Originally published 25 May 2010

So, there are about 45 days remaining until my next adventure in the mountains of Massachusetts. I just spent a long, long, long year reading, playing piano, goofing around, and not attending college. Recently, I started thinking about doing something that there is absolutely no possibility that anyone who A) has a job, B) is in school, or C) has any kind of responsibility could pull off. I think it will mix nicely with how I want this blog to work.

History is all about parallel and paradox. There are endless permutations of things to examine in our world. All too often in academia we aren’t encouraged to get creative about history or (dirty word) analysis. After all, those two topics are supposed to be about quantification, right? Let’s kill that association.

Over the next month.5 or so, I will be doing a berzerkily ambitious, cracked-out cultural examination. Drawing from three topics, Art Music Film, I will use 99 case studies (33 of each topic) to search for connection, congruity, harmony, and synchronicity in the most unlikely places. Each morning, one of my parents will pull one case study from each of 3 different hats and put them on the dining room table. (Yes, I live in my parents’ basement.) Once I get out of bed, I’ll check them out and get down to business – watching one film, examining one work of visual art (painting, sculpture, architecture), and studying one work of music daily. I’ve been thinking about what pieces to look at for a while now. Here are my choices. In no particular order:

Art

Allegoria della Primavera, Botticelli; Where do we come from? What are we? Where are we going?, Gaugin; Death of Sardanapalus, Delacroix; Mary Magdalen, Donatello; Rape of Europa, Titian; Olympia, Manet; The Swimming Pool, Matisse; The Artemision Bronze; The Kandiraya Mahadeva Temple; Sarpedon Vase, Euphronios; Constantine the Great; Nude Descending a Staircase No. 2, Duchamp; Composition in Yellow and Blue, Mondrian; Perseus, Cellini; The Persistence of Memory, Dali; The Last Supper, Nolde; The Garden of Earthly Delights, Bosch; Les Demoisselles d’Avignon, Picasso; The Lion Hunt reliefs; Las Meninas, Velazquez; The Sistine Chapel ceiling, Michelangelo; The Ecstasy of St. Theresa, Bernini; The Gates of Hell, Rodin; Arnolfini Marriage, van Eyck; Bird and Branch, Niten; La Grande Jatte, Seurat; Self Portrait, Dürer; Rheims Cathedral; Brillo, Warhol; Glass of Absinth, Degas; Bed, Rauschenberg; The Flagellation, Francesca; The San Rocco Crucifixion, Tintoretto

Film

Vertigo; Singin’ in the Rain; Annie Hall; Raging Bull; The Graduate; Taxi Driver; Schindler’s List; Modern Times; Notorious; City Lights; 8 1/2; Hoop Dreams; Triumph des Willens; The Matrix; Chinatown; Casablanca; The Godfather Part I and The Godfather Part II (combined); North By Northwest; Citizen Kane; 2001: A Space Odyssey; Rear Window; Dr.
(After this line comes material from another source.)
ML-r²SCAN+rVV10 predicts that Cu2ZnSiS4 (space group I-4) has a modulus of rigidity (G) of 39.1 GPa. ML-r2SCAN predicts that CaPdTe (space group P-6m2) has a modulus of rigidity (G) of 21.8 GPa. ML-r2SCAN gives Co₃Ni₂Pt₂ (space group C2/m) a modulus of rigidity (G) of 90 GPa. ML-r2SCAN gives AgGa₃Pd₂Y₃ (space group Cm) a modulus of rigidity (G) of 39.8 GPa. ML-r²SCAN+rVV10 gives NbVO5 (space group P212121) a modulus of rigidity (G) of 37.7 GPa. ML-r²SCAN+rVV10 gives La₅Ni (space group C2/m) a modulus of rigidity (G) of 15.3 GPa. ML-r²SCAN+rVV10 predicts that P₂Si₄Zn (space group I4₁/amd) has a modulus of rigidity (G) of 58 GPa. ML-r2SCAN predicts that Ba₂Co₂O₁₅Sb₂Sc₄ (space group I-4m2) has a modulus of rigidity (G) of 69 GPa.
Estimates, from a fitted model

The ML-estimated C_44 of Mg₀.₄Pt₀.₆ has a value of 69 gigapascals.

Strangelove; Some Like it Hot; One Flew Over the Cuckoo’s Nest; Apocalypse Now; WALL-E; Ben Hur; La Regle du Jeu; Tokyo Story; The Battleship Potemkin; Jaws; The Good, the Bad, and the Ugly; When Harry Met Sally

Music

A Love Supreme, Coltrane; Tristan und Isolde, Wagner; A Tribute to Jack Johnson, Davis; Purple Rain, Prince; The Chronic, Dr. Dre; Led Zeppelin IV, Led Zeppelin; Pet Sounds, The Beach Boys; Remain In Light, Talking Heads; The Velvet Underground and Nico, eponymous; The Fame Monster, Lady Gaga; Rejoice in the Lamb, Britten; Pithecanthropus Erectus, Mingus; Paukenmesse, Haydn; Responsoria: Sabbato Sancto, Gesualdo; Cantata BWV 21, J.S. Bach; Pink Moon, Nick Drake; Missa Papae Marcellae, Palestrina; Revolver, The Beatles; Live at the Apollo, James Brown; Exile on Main St., The Rolling Stones; OK Computer, Radiohead; Ride the Lightning, Metallica; Johnny Cash at Folsom Prison; What’s Going On, Gaye; London Calling, The Clash; Homogenic, Bjork; String Quartet Op. 131, Beethoven; Carmen, Bizet; String Quartet No. 2, Ligeti; Requiem, Berlioz; Les Noces, Stravinsky; Die Zauberflöte, Mozart; Gloria, Poulenc

That was an absurd amount of typing. Clearly, the lists have several problems in regard to congruity. I did this on purpose. First of all, more than 60% of the Art category is drawn from before 1890, the Cubist Decade, while 0% of the Films and only barely 30% of the Music is taken from that 50,000 years of human history. There are no examples of eastern Music, only traces of it in certain works. However, I tried to incorporate non-western sources in the other categories. The Art selections are by far the most broad in scope. They represent almost 30,000 years of history from the Lion Hunt reliefs to the pop rebellion and post-modernism. The wierdness that shocks me the most is how overtly poppy my Music selections are. Anyone who knows me is aware that I would be willing to put every Beethoven symphony, Bach passion, and (only about 4) Mahler work on the list. They all ended up on the cutting room floor. But there is so so so so so so much richness in the rock, R&B, jazz, and (dirty word) alternative domains. My goal is to figure out what is enduring and, really, “Classical” about all of these albums. There is hardly anything less expressive about some of Jagger’s vocals in Exile than the whole of Escamillo’s role in Carmen. Also, I really freaking love the bejesus out of Alfred Hitchcock, so I loaded it for him.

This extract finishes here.